> [Given passage]
You are viewing a plain text version of this content. The canonical link for it is here.
Posted to dev@zookeeper.apache.org by "Lukasz Osipiuk (JIRA)" <ji...@apache.org> on 2010/03/18 16:54:27 UTC
[jira] Updated: (ZOOKEEPER-713) zookeeper fails to start - broken
snapshot?
[ https://issues.apache.org/jira/browse/ZOOKEEPER-713?page=com.atlassian.jira.plugin.system.issuetabpanels:all-tabpanel ]
Lukasz Osipiuk updated ZOOKEEPER-713:
-------------------------------------
Attachment: node2-zookeeper.log.gz
node1-zookeeper.log.gz
zoo.cfg
> zookeeper fails to start - broken snapshot?
> -------------------------------------------
>
> Key: ZOOKEEPER-713
> URL: https://issues.apache.org/jira/browse/ZOOKEEPER-713
> Project: Zookeeper
> Issue Type: Bug
> Affects Versions: 3.2.2
> Environment: debian lenny; ia64; xen virtualization
> Reporter: Lukasz Osipiuk
> Attachments: node1-zookeeper.log.gz, node2-zookeeper.log.gz, zoo.cfg
>
>
> Hi guys,
> The following is not a bug report but rather a question - but as I am attaching large files I am posting it here rather than on mailinglist.

> [Exercise prompt] According to the message about ZOOKEEPER-713, which version is listed as affected?

> [Supplied data]
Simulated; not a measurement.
{"formula": "Zr2Rh", "space_group": "Cmcm", "property": "orbital make-up of the electronic states", "method": {"name": "r²SCAN, with Löwdin's projections of the states", "program": "our DFT code", "known_error": "In our tests on 61 crystals, our DFT code and VASP agreed within 0.05 eV on a centre and 1 point on a share nine times in ten, but another choice of orbitals often changes a share by 10 to 60% of itself, and typically moves a centre by 0.1 eV, or by 0.3 for an early metal's d and 0.7 for a metal's p."}, "notes": ["Our DFT code projects the states on free atoms' orbitals, made orthogonal by Löwdin's method, and our own script averages over energy, so counts and shares are approximate.", "A shell's centre is the mean energy of the middle 80% of its filled states, over all its element's atoms, and its marks are the means around their 10% and 90% points. Its count includes its share of the bonds, so a formally empty shell has one too.", "Energies are from the Fermi level, and states are counted down to −12 eV, or −17 for Zr 4d. A shell may have gaps between its marks, so its centre is a mean and needn't be a level. Weight in a distant band can pull a mark far out, and the centre too.", "Densities of states are of both spins, and are converged to about 5%, except beside narrow peaks and in dips. Those at the Fermi level are averaged over about 0.1 eV, so beside a steep edge they take in its tail.", "The rest of the states lies in shells that aren't named, such as most elements' outer s, or in no orbital, as between the atoms. Most metals' empty p shells aren't projected on, so their neighbours' counts and shares take in part of that weight."], "caution": "The crystal's structure or ground state is in some doubt; see the notes after the results.", "values": {"filled_shells": {"Zr 4d": {"electrons_per_atom": 3.0, "centre_eV": -2.07, "lower_mark_eV": -4.1, "upper_mark_eV": -0.4}, "Rh 4d": {"electrons_per_atom": 8.3, "centre_eV": -3.12, "lower_mark_eV": -4.2, "upper_mark_eV": -1.7}}, "states_at_the_fermi_level_per_eV_per_atom": 0.77, "mean_states_per_eV_per_atom_in_ranges_from_the_fermi_level": {"−1.5 to 0 eV": 0.82, "−0.3 to 0 eV": 0.84, "0 to 0.3 eV": 0.73, "0 to 1.5 eV": 1.15}, "shares_at_the_fermi_level_percent": {"Zr 4d": 71, "Rh 4d": 16, "the rest": 13}, "states_at_the_fermi_level_per_eV_per_atom_of_its_element": {"Zr 4d": 0.81, "Rh 4d": 0.37}}, "structure": {"cell": {"a": 3.439, "b": 14.195, "c": 4.712}, "sites": [["Zr", "4c", 0, 0.0766, 0.25], ["Zr", "4c", 0, 0.7616, 0.25], ["Rh", "4c", 0, 0.4212, 0.25]], "relaxed_in": "r²SCAN", "starting_structure": "a calculated one from the Alexandria database"}, "ground_state": {"method": "r²SCAN", "program": "our DFT code", "energy_above_hull_meV_per_atom": 45, "magnetic_order": "ferromagnetic", "kind_of_order_is_decided_in_this_method": false}, "notes_on_the_results": {"notes": ["Within 1.5 eV of the Fermi level the density of states, per eV and atom and averaged over about 0.1 eV, is highest (1.46) at +0.75 eV. Within 1.5 eV of the Fermi level it is lowest (0.64) at −0.50 eV.", "The remaining notes are on the crystal's structure and ground state.", "The crystal lies 45 meV per atom above another structure of this formula, one built by analogy with a form of Ti₂Rh, in space group I4/mmm.", "Another structure of this formula, a measured one (COD 1524522) in space group I4/mcm, lies 38 meV per atom below the crystal.", "The magnetic order is undecided, since the lowest states are too close to rank with confidence. DFT often gives a metal weak moments that the real one lacks, so this one's may not be real."]}, "run_times": {"this_property": ["Our DFT code, r²SCAN single point with density of states (6 atoms, 968 k-points, 5,600-point k-mesh for the density of states, spin-polarised): 1.9 min on 16 vCPUs (Intel Xeon)."]}}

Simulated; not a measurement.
{"formula": "Li4Ca3Si2N6", "space_group": "C2/m", "property": "electric field gradients and quadrupole couplings", "method": {"name": "r²SCAN", "program": "dft", "known_error": "In our tests on 74 crystals, 83 quadrupole couplings of various elements lay typically 10% from the measured ones, and within 25% four times in five, though small ones can be far off."}, "notes": ["The gradients are for atoms at rest. Vzz is the tensor's principal value of largest size. A coupling is the size of eQVzz/h, for the isotope's tabulated quadrupole moment Q (Stone, IAEA, INDC(NDS)-0833, 2021). A site's number counts its element's sites in the structure's order.", "The remaining notes are on the crystal's structure and ground state.", "The gap in r²SCAN is typically 20 to 30% too narrow, by our tests."], "caution": "Some of these results are doubtful; see the notes after them.", "structure": {"cell": {"a": 5.775, "b": 9.679, "c": 5.958, "beta": 90.55}, "sites": [["Li", "8j", 0.1394, 0.3244, 0.8744], ["Ca", "2a", 0, 0, 0], ["Ca", "4h", 0, 0.1855, 0.5], ["Si", "4i", 0.3818, 0, 0.6693], ["N", "4i", 0.3071, 0, 0.3676], ["N", "8j", 0.2146, 0.3506, 0.2093]], "relaxed_in": "r²SCAN", "starting_structure": "a calculated one from the Materials Project"}, "values": {"sites": {"Li": {"Vzz_1e21_V_per_m2": 0.23, "asymmetry": 0.39, "isotope": "7Li", "quadrupole_coupling_size_MHz": 0.223, "highest_NQR_line_MHz": 0.114}, "Ca1": {"Vzz_1e21_V_per_m2": -5.57, "asymmetry": 0.81, "isotope": "43Ca", "quadrupole_coupling_size_MHz": 5.5, "highest_NQR_line_MHz": 1.1}, "Ca2": {"Vzz_1e21_V_per_m2": -5.34, "asymmetry": 0.49, "isotope": "43Ca", "quadrupole_coupling_size_MHz": 5.27, "highest_NQR_line_MHz": 1.1}, "Si": {"Vzz_1e21_V_per_m2": -3.78, "asymmetry": 0.99}, "N1": {"Vzz_1e21_V_per_m2": -1.76, "asymmetry": 0.13, "Vzz_axis": "along b", "isotope": "14N", "quadrupole_coupling_size_MHz": 0.869, "highest_NQR_line_MHz": 0.679}, "N2": {"Vzz_1e21_V_per_m2": -0.94, "asymmetry": 0.71, "Vzz_axis": "at 89° to its shortest bond (to Si)", "isotope": "14N", "quadrupole_coupling_size_MHz": 0.463, "highest_NQR_line_MHz": 0.429}}}, "ground_state": {"method": "r²SCAN", "program": "dft", "energy_above_hull_meV_per_atom": 0, "magnetic_order": "none"}, "notes_on_the_results": {"notes": ["By Löwdin's projections, N1's p orbital along the axis of Vzz holds 1.59 electrons, and the two across it 1.47 each on average; N2's p orbital along the axis of Vzz holds 1.59 electrons, and the two across it 1.53 each on average. These counts move charge from anions to cations, so they compare only between sites with like neighbours, and to about 0.03 electron. In our tests an imbalance of under 0.2 electron followed the gradient poorly.", "Where the asymmetry is near 1, Vzz's sign and axis say little."]}, "run_times": {"this_property": ["r²SCAN single point with electric field gradients (15 atoms, 240 k-points): 4 s on 16 vCPUs (AMD EPYC).", "r²SCAN single point (15 atoms, 240 k-points): 6 s on 16 vCPUs (AMD EPYC).", "Together these used 2.7 vCPU-minutes."]}}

> [Answer] 3.2.2